“This shows a loss of ideal and a lack of confidence toward the Party and the nation,” the article reads, claiming that such officials are more prone to “losing their direction” and “walking further away on the wrong path.”
Such officials have become known as “naked officials,” a figurative term suggesting that they aren’t leaving anything but themselves back home.
In 2016, Honesty Outlook, a state-run anti-corruption monthly magazine in Sichuan province, described the exit strategies used by corrupt CCP officials as a “cicada sloughing off its shell.” If they need to exit China quickly for any reason, they secretly secure living arrangements abroad, including by buying a house in a family member’s name and having them settle there, so that the official can later escape.
While naked officials might not be corrupt initially, they have a higher tendency to become so, according to the Study Times article, identifying three such officials to illustrate the point.
Cao Jianliao, the former vice mayor of Guangzhou, used his position to collect more than 70 million yuan (roughly $11 million) in bribes and to obtain Hong Kong and Macau resident cards for himself and his family.
Wen Min, former director of the National Defense Science and Industry Office in Mongolia, managed to purchase a property for his daughter in Melbourne, Australia, after transferring funds through an underground money market. He had 36 properties in various parts of China, according to the Central Commission for Discipline Inspection, the top Chinese antigraft agency that published findings of its investigation into Wen in July.
The third official, Zhang Shuguang, is the former director of the Transportation Bureau under China’s Ministry of Railways. He arranged to have his wife and children immigrate overseas. The entire family is now charged with corruption, serving sentences from 18 years to life imprisonment.
Regular self-disclosure, higher public scrutiny, and international cooperation are necessary to discourage these officials from engaging in acts of corruption, according to the article. Officials must “place themselves in the ‘cage’ of the system from beginning to end,” as the article called for a “zero tolerance” attitude toward fugitives accused of corruption.
The regime’s internal survey in 2012 found that at least 85 percent of officials within the CCP’s top management have exit strategies prepared for their families and finances, Xin Ziling, a retired Chinese defense official, told The Epoch Times.
China had about 7 million civil servants as of 2015, according to data released by China’s Ministry of Human Resources and Social Security in 2016. The ministry hasn’t updated that data since that time. It’s unclear how many “naked officials” are among those civil servants.
In 2014, Chinese authorities disciplined more than 3,200 naked officials.

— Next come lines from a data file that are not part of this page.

{"formula": "GaAlSe₃", "sg": "No. 36", "case": "2D form, 1L", "xc": "LDA", "VBM depth below vacuum [eV]": 6.30}
{"formula": "Cs₂HOCl", "case": "thin film exposing the (010) face, film thickness ~9 Å, plane indexed on the ordered lattice, Rb replacing the outermost Cs atoms", "xc": "HISS", "VBM depth below vacuum [eV]": 6.41}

First-principles data

amorphous InGaZnO4 (cooled at 270 K/ps), In atom (neighbours O at 2.10, 2.17, 2.20, 2.23, 2.24 and 2.32 Å; nearest metal Zn at 2.96 Å; 2.81 Å from the defect) at interstitial H (charge +1; as a hydroxyl; nearest metals Zn at 2.4 Å, Zn at 2.5 Å, Ga at 2.6 Å, In at 2.8 Å and Zn at 2.8 Å) | r2SCAN ΔSCF (remark: not checked against measurements; a learned potential made the glass; includes a lasting rearrangement of the glass; without the cell's charged background, about 0.2 eV higher per unit of positive charge) | In 3d chemical shift in binding energy, referenced to the average of all In sites in the defect-free film: 0.17 eV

First-principles data

Crystal & Space group & Case & Method & Remark & Formation energy E_f [eV] \\
\hline
NiCoSi4 & P4/mmm, No. 123 & neutral Co(Ni) center, 24-atom supercell, referenced to the pure elements & PBE & doubtful: it includes the strain energy of another functional's geometry & -0.1 \\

First-principles data

Formula & Symmetry & Method & Volume [Å3/atom] \\
\hline
Pb1 Si3 Sn6 & Cm & DFT (PBEsol) & 30.2 \\
Bi2 C1 Ca2 Y2 & P-6m2 & PET-MAD-S 1.6 (machine-learned potential) & 30.2 \\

Simulation summary

Task: estimate the r²SCAN+rVV10 result for a Sn (100)/ScGe2 (010) junction.
Answer: work of separation (WoS) 1.57 J m-2, shortest nearest-neighbour distance across the interface 2.71 angstrom and junction contact potential -1.05 eV

Task: estimate the HSE06 with spin-orbit coupling where it matters, at 300 K result for InGeSe [R-3m, no. 166].
Answer: m*_DOS,e (HSE06) 0.08 m₀

Q: What does r²SCAN+rVV10 give for 1L ZrS3/VSe2?
A: The unrelaxed work of separation W_sep is 0.285 J m-2, the vertical distance between the monolayer and the surface is 3.38 angstrom, the WF of the contact is 5.21 eV and the VL shift on addition of the two-dimensional layer is -0.0900 eV.

Q: What does r²SCAN+rVV10 give for a PdGa (100)/ferroelectric orthorhombic ZrO2 (100) junction (remark: this method failed a lab check: work of separation)?
A: The work of separation (WoS) is 0.902 J m-2.

Task: estimate the r²SCAN+rVV10 result for the Ta (110)/Sr-terminated SrZrO3 (010) interface (remark: this method failed a lab check: a work of adhesion's change between two substrates).
Answer: interfacial cleavage energy 1.41 J m-2, interfacial work of adhesion (bounded above by 2γ of the metal) 1.41 J m-2 and contact angle θ 120 degrees

Q: What does r²SCAN+rVV10 with HSE06 band edges give for KTaO3 (110) deposited on SrF2 (110)?
A: The barrier height for holes going from KTaO3 to SrF2 is 2.32 eV and the barrier height for electrons going from SrF2 to KTaO3 is -3.32 eV.

Task: estimate the r²SCAN+rVV10 result for an Ag (110)/ZrMo2O8 (001) junction (remark: this method failed a lab check: work of separation).
Answer: work of separation (WoS) 0.667 J m-2

Q: What does r²SCAN+rVV10 give for a ZrIr3 (100)/cubic TaN (100) junction?
A: The work of separation (WoS) is 4.50 J m-2, the shortest nearest-neighbour distance across the interface is 2.38 angstrom and the junction contact potential is 2.04 eV.

Q: What does r²SCAN+rVV10 give for a CoGa (110)/BP (110) junction (remark: this method failed a lab check: work of separation)?
A: The work of separation (WoS) is 2.10 J m-2.

Task: estimate the r²SCAN+rVV10 with HSE06 band edges result for Hf (0001)/HgCdTe2 (001) [zincblende (100)] (remark: this method failed a lab check: a barrier's change between two metals on one substrate).
Answer: n-type Schottky barrier height -0.381 eV and p-type Schottky barrier height 0.813 eV

Task: estimate the r²SCAN+rVV10 result for a Zn (0001)/KErS2 (0001) junction, lattice match 2.
Answer: shortest nearest-neighbour distance across the interface 3.38 angstrom and interface dipole 2.21 eV

Q: What does HSE06 + spin-orbit coupling give for ZnSe/GaAs on GaAs(110)?
A: The barrier height for holes going from ZnSe to GaAs is -0.956 eV, the calculated energy gap of ZnSe is 2.32 eV and the calculated energy gap of GaAs is 1.30 eV.
As measured, the interface of GaAs with ZnSe has a valence band offset of 0.96 eV (in size, varies up to 0.15 eV with processing).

About 1,000 of them were demoted for failing to bring their relatives living abroad back home.
The article comes on the eve of a major closed-door Party meeting attended by officials from the regime’s powerful Central Committee. The meeting is a precursor to the twice-in-a-decade Party Congress to be held next autumn, when the regime will usher in a new group of top leaders.
Analysts say that the article reveals anxiety among the top echelon of the Party.
“The Party media have revealed that CCP officials have no confidence in the Party, and Xi knows they could flee at any time. It reveals a general belief in the Chinese officialdom that the Party is nearing its end,” Li Yanming, a U.S.-based expert on Chinese current affairs, told The Epoch Times.
“It’s apparent that the CCP has become desperate,” Li said.
Xi is attempting to correct Party members’ wayward thinking and unify them before next year’s 20th National Congress, where he will seek to secure a third five-year term, Lan Shu, a Chinese current affairs commentator, told The Epoch Times.
Zhao Yuanming, a senior legal expert who formerly lectured at the Beijing-based People’s Public Security University, a state-run institution training China’s elite police officers, found Xi’s emphasis on confidence in the Party to be telling.
“A saying among commoners goes that if you gun down all these officials one by one, someone would have been wronged. But if you were to gun down every other one, there would be those that slipped through the net,” Zhao told The Epoch Times. “This is the degree of corruption inside the Chinese regime.”